▸ PROBLEM DESCRIPTION
Answer the following questions from the text below on Guyana's political impasse.
1. For what two reasons can nobody say with confidence when and how the impasse would end?
2. For how long has the writer observed Guyanese politics?
3. Which body has been retained as the court of last resort by the CARICOM member states that have stayed away from the CCJ?

------ EXCERPT PROVIDED ------

Nobody can say with any confidence when and how Guyana’s current political impasse would end. This is partly because we have not been down this road before and partly because the final outcome is linked to factors that are not electoral in nature. I have argued all along that this election is the occasion for the settling of other non-electoral scores, some old and others new. It is, therefore, not accidental that after almost four months, the imminent end may not be that imminent. It is also not surprising that external forces have become more embroiled than normal in the situation.
But the greatest rupture has occurred among Guyanese. We have in the last four months deteriorated into two separate and hostile countries. One just has to check the letter pages of the newspapers or worse peruse social media. The divide is frightening. Not simply because people have competing views of reality, but because those views seem immovable. There is little or no space to speak across the political aisle except to abuse the other. A country that was always divided is now being sensationally ripped apart.
This election has destroyed friendships, institutions, organizations, and trust among the citizenry at large. Our fragile ethnic relations have taken a beating to the point that one worries whether they can be mended when this is all over. It is difficult to watch and listen to what passes for commentary and analysis. In all of my almost five decades of observing Guyanese politics, I have never seen the level of hypocrisy that is currently on display. The ease with which persons and institutions ignore the narrative of the other side is at best shattering.
Yet we press on. The matter is now before the CCJ. That institution which has not earned the trust of two-thirds of the CARICOM member of states is itself on trial. Those member states have chosen to retain the Privy Council as their court of last resort while some of their leaders are urging acceptance of the rulings from the CCJ. Those countries have stayed away from the CCJ because they fear the court would be subjected to political interference. I reject that position. But these Guyanese elections have raised that question anew within the integration movement. One must speculate whether CARICOM would be the same when these Guyanese elections are over.

------ DATASET RECORDS ------

First-principles data

Formula, Space group, System, Method, Remark, Result
thortveitite-type indium pyrosilicate, -, (110)-oriented surface, band alignment in G0W0 (on r2SCAN's bands), -, G0W0 electron affinity of the most stable surface 3.70 eV
O14V2W3, R-3m, (0001)-oriented surface, band alignment in G0W0 (on r2SCAN's bands), -, G0W0 electron affinity of the most stable surface 7.30 eV
Dy11O24Y5, P1, (11-3)-oriented surface, "G0W0 from r2SCAN, with the vacuum from r2SCAN", 4f levels left out, G0W0 electron affinity of the most stable surface 1.37 eV; G0W0 ionization potential of the most stable surface 7.49 eV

Simulation summary

Crystal & Case & Functional & Remark & Result \\
\hline
Co/Si-terminated CoSi$_2$(110) with an adlayer of Cl atoms & simulation cell of 1.21 nm² in the surface plane & r2SCAN+rVV10//rev-vdW-DF2 & not checked against measurements & average formation energy per adsorbate at a coverage of 10.7 nm⁻², relative to gas-phase Cl$_2$ -1.92 eV; average formation energy per adsorbate at a coverage of 13.2 nm⁻², relative to gas-phase Cl$_2$ -1.48 eV \\
amorphous InGaZnO$_4$ & O atom (bonded to 2 In and 1 Ga; 2.86 Å from the defect) at an O vacancy holding two H (charge 0; as two H on metals; the missing O was bonded to 2 In and 1 Ga; nearest metals In at 2.0 Å, Ga at 2.0 Å, In at 2.9 Å, Ga at 3.6 Å and Ga at 3.9 Å) & DFT-r2SCAN & such values missed their lab check; a learned potential made the glass; includes a lasting rearrangement of the glass & ¹⁷O NMR quadrupolar coupling parameter C_Q 5.13 MHz; quadrupolar asymmetry 0.22 \\
amorphous indium gallium oxide with an atomic In:Ga ratio of 1:2 & In atom (with a share of the trapped electrons; neighbours O at 2.13, 2.21, 2.27 and 2.57 Å; nearest metal In at 3.15 Å; 2.41 Å from the defect) at interstitial H (charge -1; as a hydroxyl; nearest metals In at 2.4 Å, In at 2.7 Å, In at 2.7 Å, In at 2.8 Å and In at 3.0 Å) & r2SCAN ΔSCF & not checked against measurements; a learned potential made the glass; it may ionize in a larger cell; metals trap two of the electrons, and in HSE06 such forms are almost never as stable as charge +1; includes a lasting rearrangement of the glass; without the cell's charged background, about 0.2 eV higher per unit of positive charge & In 3d core-level shift (CLS) from the mean In binding energy in the pristine film -0.95 eV \\
H2 adsorbed on Rh(111) & - & RPBE//rev-vdW-DF2 & the same calculation in rev-vdW-DF2 missed its lab check on binding energies & harmonic Gibbs free energy of adsorption at 10 Pa and 200 °C 0.68 eV; harmonic Gibbs free energy of adsorption at 10 Pa and 300 °C 0.87 eV; harmonic Gibbs free energy of adsorption at 10 Pa and 400 °C 1.05 eV \\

Simulation summary

r2SCAN predicts that an O atom (bonded to 2 Ga and 1 Zn; 2.56 Å from the defect) at interstitial H (charge -1; as H on metal; nearest metals Ga at 1.7 Å, Zn at 1.7 Å, Ga at 3.0 Å, In at 3.3 Å and Ga at 3.4 Å) in InGaZnO4 in the amorphous phase (remark: not checked against measurements; a learned potential made the glass; the structure isn't a minimum in HSE06; usually not the lowest form at this charge; without the cell's charged background, about 0.2 eV higher per unit of positive charge; with the core hole its sign may differ) has an initial-state O 1s binding energy relative to the average for oxygen in the defect-free film of -0.41 eV and an initial-state contribution to the O 1s binding energy shift, referenced to the same atom with no defect present of -0.50 eV. HSE06-D3//r2SCAN+rVV10 predicts that HNMe2 adsorbed on amorphous SiO2 with 4.1 OH per nm² (molecular adsorption, coverage 0.69 nm⁻²) (remark: the same calculation in r2SCAN+rVV10 missed its lab check; one small patch, and a learned potential made the glass; the surface is metastable, as it has a lower form; at best metastable, as a reacted form is lower in r2SCAN+rVV10) has an adsorbate binding energy E_b (more negative = stronger binding) of -0.99 eV.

First-principles data

Y<sub>2</sub>NpPuO<sub>8</sub> (Pmmm, orthorhombic) | r2SCAN shifted to the HSE06 gap | refractive index in the long-wavelength limit 2.71 | clamped-ion dielectric permittivity ε(∞) 7.34 | optical constant n at 589 nm 3.61 | long-wavelength Δn 0.705 | refractive-index anisotropy at 589 nm 2.109 | direct absorption edge (α = 1 μm⁻¹) 1.90 eV
MgTa<sub>2</sub>N<sub>4</sub> (Cmcm, orthorhombic) | r2SCAN shifted to the HSE06 gap | refractive index in the long-wavelength limit 3.07 | clamped-ion dielectric permittivity ε(∞) 9.42 | optical constant n at 589 nm 3.61 | long-wavelength Δn 0.303 | refractive-index anisotropy at 589 nm 0.634 | direct absorption edge (α = 1 μm⁻¹) 2.15 eV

------

▸ OUTPUT
1. The country has not been down this road before, and the final outcome is linked to factors that are not electoral in nature.
2. For almost five decades.
3. The Privy Council.